Description: The span of a set of vectors is a subspace. ( spancl analog.) (Contributed by NM, 9-Dec-2013) (Revised by Mario Carneiro, 19-Jun-2014)

Ref Expression
Hypotheses lspval.v 
|- V = ( Base ` W )
lspval.s 
|- S = ( LSubSp ` W )
lspval.n 
|- N = ( LSpan ` W )
Assertion lspcl 
|- ( ( W e. LMod /\ U C_ V ) -> ( N ` U ) e. S )

Proof

Step Hyp Ref Expression
1 lspval.v 
 |-  V = ( Base ` W )
2 lspval.s 
 |-  S = ( LSubSp ` W )
3 lspval.n 
 |-  N = ( LSpan ` W )
4 1 2 3 lspf 
 |-  ( W e.
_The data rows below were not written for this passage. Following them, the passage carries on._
{"formula": "Sr5Ni2Bi", "sg": "I4/mcm", "xc": "r2SCAN", "electric field gradient V_zz at Ni [×10²¹ V/m²]": 1.95, "nickel electric field gradient (EFG) asymmetry parameter": 0.62, "magnitude of the Ni quadrupole coupling constant [MHz]": 7.62, "maximum nickel nuclear quadrupole resonance (NQR) frequency [MHz]": 4.05, "electric field gradient V_zz at Bi [×10²¹ V/m²]": 9.30, "bismuth electric field gradient (EFG) asymmetry parameter": 0.00}
{"formula": "Sc2GaBi", "sg": "Cmcm", "xc": "r2SCAN", "average interband dielectric loss factor ε″ over the 800–2500 nm band": 21}
{"formula": "Hf3Fe2Ir", "sg": "P4/mmm", "xc": "r2SCAN", "lightness in the CIE L*a*b* color space": 75, "a* value": -1, "color parameter b*": 2, "chroma C*": 2}
{"formula": "Hf5FeSb2", "sg": "I4/mcm", "xc": "r2SCAN", "DOS at the Fermi level [per eV per atom]": 0.74}
{"formula": "TlAg2MoCl6", "sg": "R-3", "xc": "r2SCAN+U+rVV10", "Mo 4d-band center vs. VBM (occupied states) [eV]": -2.99, "electron occupation of the 3p subshell per chlorine atom": 5.5, "Cl 3p-band center vs. VBM (occupied states) [eV]": -2.84}
{"formula": "AgAuV2S4", "sg": "P-3m1", "xc": "r2SCAN", "minimum Au–S interatomic distance [Å]": 2.33, "minimum V–S interatomic distance [Å]": 2.36, "minimum Ag–S interatomic distance [Å]": 2.40}
{"formula": "CaCr4O8", "sg": "R-3m", "xc": "r2SCAN+U", "mean atoms-in-molecules (AIM) basin volume for Ca [Å^3]": 13.1, "mean atoms-in-molecules (AIM) basin volume for Cr [Å^3]": 7.2, "mean atoms-in-molecules (AIM) basin volume for O [Å^3]": 14.5}
{"formula": "Y2NiIn2Sn4", "sg": "Cmmm", "xc": "r2SCAN", "D(E_F) with spin-orbit interaction [per eV per atom]": 0.43}
{"formula": "Mg2Zn7", "sg": "R-3m", "xc": "r2SCAN", "lightness in the CIE L*a*b* color space": 89, "a* value": 0.00, "color parameter b*": -3, "chroma C*": 3}
{"formula": "CaYAgAu", "sg": "F-43m", "xc": "r2SCAN", "cell volume per atom [Å³ per atom]": 23.4}
{"formula": "Sr3In2O6", "sg": "I4/mmm", "xc": "GW (G0W0@r2SCAN)", "computed min. direct gap [eV]": 3.58, "quasiparticle renormalization factor Z at the VBM": 0.77, "Z factor at the conduction band edge": 0.83, "bandgap calculated with spin–orbit coupling (SOC) [eV]": 2.82, "computed minimum direct band gap with spin-orbit coupling [eV]": 3.58}
{"formula": "Y2MnRh3Ge4", "sg": "P-4m2", "xc": "r2SCAN", "elastic stiffness C11 [GPa]": 172, "elastic stiffness C12 [GPa]": 96.6, "elastic stiffness C13 [GPa]": 116, "elastic stiffness C33 [GPa]": 192, "elastic stiffness C44 [GPa]": 50.7, "elastic stiffness C66 [GPa]": 32.4}
{"formula": "Zr5Au3B", "sg": "P63/mcm", "xc": "r2SCAN", "lightness in the CIE L*a*b* color space": 80, "a* value": 4, "color parameter b*": 8, "chroma C*": 9}
{"formula": "V3WIr6", "sg": "P21/m", "case": "193Ir nuclear gamma resonance (NGR) spectrum", "xc": "r2SCAN", "mean IS (vs. metallic Ir) [mm/s]": 0.95}
{"formula": "Cs3La2DyS6", "sg": "C2/m", "xc": "r2SCAN+rVV10", "electron effective mass along b [m₀]": 0.53, "effective mass of electrons at an angle of 8° to the normal of the (100) plane [m₀]": 0.54, "electron effective mass in a direction tilted 8 degrees from the c axis [m₀]": 0.60}
{"formula": "La2HfO5", "sg": "Pnma", "xc": "r2SCAN", "mean atoms-in-molecules (AIM) basin volume for La [Å^3]": 18.9, "mean atoms-in-molecules (AIM) basin volume for Hf [Å^3]": 11.8, "mean atoms-in-molecules (AIM) basin volume for O [Å^3]": 16.3}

LMod -> N : ~P V --> S )
5 1 fvexi 
 |-  V e. _V
6 5 elpw2 
 |-  ( U e. ~P V <-> U C_ V )
7 6 biimpri 
 |-  ( U C_ V -> U e. ~P V )
8 ffvelrn 
 |-  ( ( N : ~P V --> S /\ U e. ~P V ) -> ( N ` U ) e. S )
9 4 7 8 syl2an 
 |-  ( ( W e. LMod /\ U C_ V ) -> ( N ` U ) e. S )